A Lily of the Field by John Lawton

For readers of spy thrillers and the like, I have an author to recommend. If you have read through the novels of Alan Furst, I think you will enjoy reading books by John Lawton. In fact, maybe even enjoy them more, because you will follow the career of Scotland Yard’s Detective Sergeant Frederick Troy through a series of novels. His career begins for us in Black Out, during the Second World War as London is being relentlessly bombed. A body discovered in the rubble, but is not the victim of the bombing but of murder.

I’ve just finished John Lawton’s most recent novel A Lily of the Field and look forward to reading the rest of the earlier novels featuring Troy, promoted to Inspector by now. This story begins in pre-war Vienna where the young Meret Voytek, a cello prodigy, takes lessons from the famous concert pianist Viktor Rosen. Viktor has escaped from Nazi Germany, and will soon have to leave Austria as well. Meret is not Jewish and remains, with her family, in Vienna, but is not protected from being rounded up and sent to Auschwitz as a political prisoner.
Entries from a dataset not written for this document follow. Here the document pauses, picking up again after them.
DFT results

According to PET-OMAD-S (machine-learned potential), Nb4SnC3 (space group P63/mmc) has a Hill-averaged shear modulus G$_H$ of 102.2 GPa, an E$_{Hill}$ of 261.4 GPa, an elastic modulus C$_{11}$ of 332.4 GPa, an elastic modulus C$_{12}$ of 119.0 GPa, an elastic modulus C$_{13}$ of 143.1 GPa and an elastic modulus C$_{33}$ of 298.4 GPa.
According to HSE06 hybrid DFT, InGaAlSb$_3$ (space group Cm) (uniaxial strain ∥ [001]: +1.5%) has a calculated E$_g$ (direct) of 0.956 eV, an energy difference ΔE with respect to the unstrained lattice of 1.226 meV per atom and a longitudinal stress in uniaxial tension (+) or compression (−) of 0.862 GPa.
According to r2SCAN-L, Ni$_3$AlSn$_2$ (space group P4/mmm) (at 2.5 GPa) has a V/N of 14.3 Å³ per atom.
According to HSE06 hybrid DFT, Fe$_7$Pb$_7$F$_{34}$ (space group C2/m) (remark: not the ground state) has a V/N of 14.7 Å³ per atom. In experiments on Fe7Pb7F34 (C2/m), the volume is 14.24 Å³/atom (diffraction).
At the r2SCAN meta-GGA level, LuNi$_5$ (space group P6/mmm) shows an average DOS within approximately ±0.2 eV of the Fermi level of 0.736 states/eV per atom, a spin polarization near E$_F$ of -52.11 % and a largest local magnetic moment (spin contribution) of 0.456 μB.
At the HSE06 hybrid DFT level, InVO4 (space group Cmcm) (+3% biaxial strain in the (001) plane) shows a calculated energy gap of 4.68 eV.
According to DFT-LDA, C$_6$H$_4$BrNO (space group P2$_1$) (remark: doubtful: it relaxed to a cell whose proportions differ from the given one's by over 8%) has a V/N of 10.2 Å³ per atom. In the lab, it shows a volume of 11.84 Å³/atom (100 K, diffraction).
At the PET-MAD-S 1.6+D3(BJ) (machine-learned potential) level, epsilon-TeI$_4$ (uniaxial strain ∥ [001]: +1.5%) shows an energy difference ΔE with respect to the unstrained lattice of 0.470 meV per atom and a longitudinal stress in uniaxial tension (+) or compression (−) of 0.237 GPa.
According to optB86b-vdW, Zr$_5$Sn$_2$C$_3$ (space group R$\bar{3}$m) (remark: doubtful: it includes the strain energy of another functional's geometry) has a ΔH$_f$ of -0.94 eV atom⁻¹.
At the PET-OMat-S (machine-learned potential) level, Au (space group Fm-3m) (-1.2% uniaxial strain along [110]) shows an energy difference ΔE with respect to the unstrained lattice of 0.111 meV per atom and a longitudinal stress in uniaxial tension (+) or compression (−) of -0.222 GPa.
At the DFT (PBEsol) level, Zn3In2Se6 (space group R3) (+2.25% uniaxial strain along [11-20]) shows an electron effective mass of 0.10 m_e.
According to DFT (PBEsol), ZnAuSb (space group P6$_3$mc) (under biaxial strain of +3% in the (0001) plane) (remark: doubtful) has an energy difference ΔE with respect to the unstrained lattice of 4.190 meV per atom.
According to PET-OMat-S (machine-learned potential), ordered Co$_2$AlSi$_{1.5}$Ge$_{0.5}$ (space group Cm) (at 10 GPa) has a V/N of 12.1 Å³ per atom.
According to HSE06 hybrid DFT, Ir$_4$ZnGa$_3$ (space group R$\bar{3}$m) has a V/N of 13.7 Å³ per atom.
According to DFT (PBEsol), FeMg$_2$Al$_3$Ga$_3$ (space group P$\bar{6}$2m) has an average DOS within approximately ±0.2 eV of the Fermi level of 0.543 states/eV per atom.
At the DFT (PBEsol) level, Na$_3$ClI$_2$ (space group Imm2) shows a Hill-averaged shear modulus G$_H$ of 1.48 GPa, an E$_{Hill}$ of 4.28 GPa, a Poisson's ratio (Hill) of 0.443, a polycrystalline P-wave velocity of 2.358 km s⁻¹ and a transverse wave speed c$_T$ in a polycrystalline solid of 0.757 km s⁻¹.
At the HSE06 hybrid DFT level, HfSi (space group F$\bar{4}$3m) shows a calculated energy gap of 0.54 eV.
At the r2SCAN0 level, CH$_3$Cl$_3$Sn (space group Pnma) shows a calculated energy gap of 6.37 eV.
At the rigid-ion Morse (force field) level, Al$_2$ZrO$_5$ (space group Cmcm) shows a Hill-averaged shear modulus G$_H$ of 76.11 GPa, an E$_{Hill}$ of 202.7 GPa, a Poisson's ratio (Hill) of 0.331, a polycrystalline P-wave velocity of 8.509 km s⁻¹, a transverse wave speed c$_T$ in a polycrystalline solid of 4.273 km s⁻¹ and a Θ$_D$ (elastic) of 637.5 K.
At the sX-LDA level, C6H16Al2Cl4N2 (space group P-1) shows a calculated energy gap of 6.36 eV.
According to rev-vdW-DF2, orthorhombic GeTe (at 4 GPa) has a lowest photon energy hν with α ≥ 10 μm⁻¹ of 0.421 eV, a 589 nm reflectivity of 81.35 %, a refractive index n (λ = 193 nm) of 1.728 and an extinction coefficient κ (λ = 193 nm) of 2.209. In the lab, GeTe (R3m) at ambient pressure shows a refractive index of 6 (polycrystal, 298 K, zero-frequency limit, electronic part only).
At the revTPSS level, AuCu$_3$ (space group Pmm2) shows an average DOS within approximately ±0.2 eV of the Fermi level of 0.300 states/eV per atom and a mean Fermi velocity ⟨v$_F$⟩ of 9.268 10⁵ m/s.
At the DFT (PBEsol) level, Tl2MnF4 (space group I4/mmm) (on the lattice of Cs2MnF4) shows a net magnetic moment μ of 0.71 Bohr magnetons per atom.
At the HSE06 hybrid DFT level, RbZnAuTe2 (space group Cmme) (+2.4% biaxial strain in the (010) plane) shows a maximum first-shell bond length around gold of 2.599 angstrom and an ε$_⊥$ (normal to the (010) plane) of -1.968 %.
According to revTPSS, ordered Nb$_{0.8}$Ta$_{0.2}$C (space group I4/m) has an average DOS within approximately ±0.2 eV of the Fermi level of 0.362 states/eV per atom.
According to r2SCAN meta-GGA, SrBiFeZrO$_6$ (space group R3) (remark: not the ground state; doubtful) has a harmonic mean of the directional hole effective masses of 1.244 m_e.
At the DFT (PBEsol) level, LiTaO3 (space group R-3c) shows a calculated energy gap of 3.28 eV. In the lab, LiTaO3 (R3c) shows a band gap of 4.7 eV.
At the r2SCAN meta-GGA level, WCu3 (space group Fm-3m) shows a calculated energy gap of 0.00 eV.
At the DFT (PBEsol) level, Rh4AuMg3 (space group Cmmm) shows a V/N of 14.8 Å³ per atom.
According to DFT (PBEsol), MnCo$_6$Ga$_6$ (space group Immm) has a V/N of 12.8 Å³ per atom.
At the HSE06 hybrid DFT level, IrCo (space group Pm-3m) (remark: not the ground state) shows an average DOS within approximately ±0.2 eV of the Fermi level of 0.302 states/eV per atom, a spin polarization near E$_F$ of -64.14 %, a Hill-averaged shear modulus G$_H$ of 118.1 GPa, an E$_{Hill}$ of 307.2 GPa, an elastic modulus C$_{11}$ of 339.1 GPa and an elastic modulus C$_{12}$ of 215.2 GPa.
At the PET-OMat-S (machine-learned potential) level, Cu$_5$AgP (space group P4/mmm) ([110], [001] shear strain component = +4.5%) shows an energy difference ΔE with respect to the unstrained lattice of 2.695 meV per atom and a shearing stress (τ) of 1.421 GPa.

We read of Meret’s horrifying experience in Auschwitz, and at the same time, of Viktor’s experience in England. There are other characters from Europe who spend the war years in England, who are also imprisoned for some of that time on the Isle of Man. Some of these prisoners are scientists who are selected to be sent to the United States to work on a top secret project – the Manhattan project.

When the Second World War comes to an end we find all of these characters in London, England – home turf for Inspector Troy. This is an England still recovering from the war – food still rationed and bombed out homes still interrupting blocks of central London.

Troy is the second son of a once wealthy family – the family home has seen better times, and Troy’s older brother and his family live there now. Troy’s brother is a government official – working with MI5, which comes in very handy sometimes when Troy needs certain information. The case we read about in A Lily of the Field centers around the death of a refugee in a London underground station – shot in the crowd, by a very lovely little Russian pistol. As Troy investigates we learn about the world of Meret and Viktor and others who came to England from Europe at this time – and how they adapted to life post-war, as another war began – the Cold War.

There are wonderful scenes of Troy and his brother, two men with very different personalities, who consult with each other to solve the case and make the world a safer place. The descriptions of life in post war England are fascinating, the language of the characters and the people they cross paths with, some very colourful characters, bring the time to life. Anyone who knew this time will feel right at home – and the rest of us will have a window to that world, while enjoying a very excellent novel.